I you back probe with a DMM the way I described you will know if it is the O2 sensor or the wiring.
And you will know with the least amount of work.
Back probing can be a little fiddly sometimes but I feel it is the best place to start for your issue.
Remember you want find the connection closest to the O2 sensor and back probe the O2 side of the connection. Not the harness side.
your O2 sensor should be a four wire.
It will have two wires that are the same color. Those are the heating circuit.
You want to back probe the other two wires.
Polarity doesn't matter.
Then you have to run the engine for a few minutes to make sure the O2 sensor is heated up. They have to be around 600-650 degrees F before they start to function.
If you have a OBDII scanner hook it up and watch the other O2 sensor for when it starts working- goes into closed loop. Then you will know things are heated up.
If the suspect O2 sensor is working it should show a rising and falling voltage between I think it is .2 -.95 millivolts.
If you get a voltage signal from the suspect O2 sensor when you back probe it as described then you have a wiring issue.
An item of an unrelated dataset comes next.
Simulation summary

We ran hybrid DFT (HSE06) on Pt4S2SeOTe4 in No. 8 (remark: doubtful: it includes the strain energy of another functional's geometry) and found that its energy of formation is -0.33 eV per atom. We ran DD-PBE0 on GaAlIn2S6 in No. 1 (keeping the In2AlGaSe6 lattice) and found that its theoretical band gap is 3.04 eV. When ReHf in No. 221 is calculated with SevenNet-0 (machine-learned potential), the shear modulus (Hill average) is 38.65 GPa, the Young's modulus (Hill average) is 109.0 GPa, the elastic constant C11 is 250.1 GPa, the elastic constant C12 is 179.9 GPa, the elastic constant C44 is 41.20 GPa and the Poisson's ratio (Hill average) is 0.411. When InZnZr2Sc8 in No. 139 is calculated with r²SCAN+SOC, the density of states within about 0.4 eV of the Fermi level is 1.238 states/eV per atom. In the lab, unstrained AuAg3Se2 (I4132) shows a band gap of 0.9 eV (powder, diffuse reflectance). We ran DFT (r2SCAN) on AuAg3Se2 in No. 155 (keeping the Ag3AuS2 lattice) and found that its theoretical smallest direct gap is 1.523 eV. We ran hybrid DFT (HSE06) on Li2InBS4 in I-4 and found that its theoretical band gap is 4.14 eV. Experiment gives AlN (P63mc) an electron mobility of 426 cm²/(V s) and a hole mobility of 14 cm²/(V s) (298 K). When B1 AlN is calculated with PBEsol on HSE06 bands+SOC, the electron mobility at 300 K (mean over directions) is 797.1 cm²/(V s), the electron mobility at 300 K (along the stress) is 797.1 cm²/(V s), the electron mobility at 300 K (across the stress, on average) is 797.1 cm²/(V s), the hole mobility at 300 K (mean over directions) is 70.16 cm²/(V s), the hole mobility at 300 K (along the stress) is 70.16 cm²/(V s) and the hole mobility at 300 K (across the stress, on average) is 70.16 cm²/(V s). When In2GaTeSe2 in P3m1 (-1.6% uniaxial strain along [11-20]) is calculated with r²SCAN+D3(BJ), the lattice constant a is 4.034 Å, the lattice constant c is 25.44 Å, the density is 5.473 g/cm³, the mean distance to the nearest neighbour is 2.625 Å, the shortest distance from In to its first shell of neighbours is 2.596 Å and the longest distance from In to its first shell of neighbours is 2.786 Å. We ran r²SCAN+SOC on ZrTiAs in I4/mmm (at 5 GPa) and found that its theoretical band gap is 0.00 eV. When Sc3AuIn2Al3 in P-62m is calculated with DFT (PBEsol), the density of states within about 0.2 eV of the Fermi level is 0.432 states/eV per atom, the shear modulus (Hill average) is 56.19 GPa, the Young's modulus (Hill average) is 140.1 GPa, the elastic constant C11 is 151.9 GPa, the elastic constant C12 is 52.70 GPa and the elastic constant C13 is 66.90 GPa. We ran DFT (r2SCAN) on AlAgSe2O8 in No. 12 and found that its mean electron mass is 0.46 electron masses. We ran MN15-L on AlInSc2N4 in No. 10 and found that its mean electron mass is 0.48 electron masses.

If you don't get a voltage signal from the Sensor it is toast
Hope this helps in some way.
Oh to answer your question:
Some Codes have to happen twice back to back over two drive cycles before they trigger the CEL.
The first occurrence they are set in an area of ECU memory called pending codes. Second occurrence moves the code to permanent code memory and triggers the CEL.
Most issues which are not immediately harmful to the cats are handled this way.
A misfire which can harm the cats sets the CEL on the first occurrence.
That's my current understanding of how it works.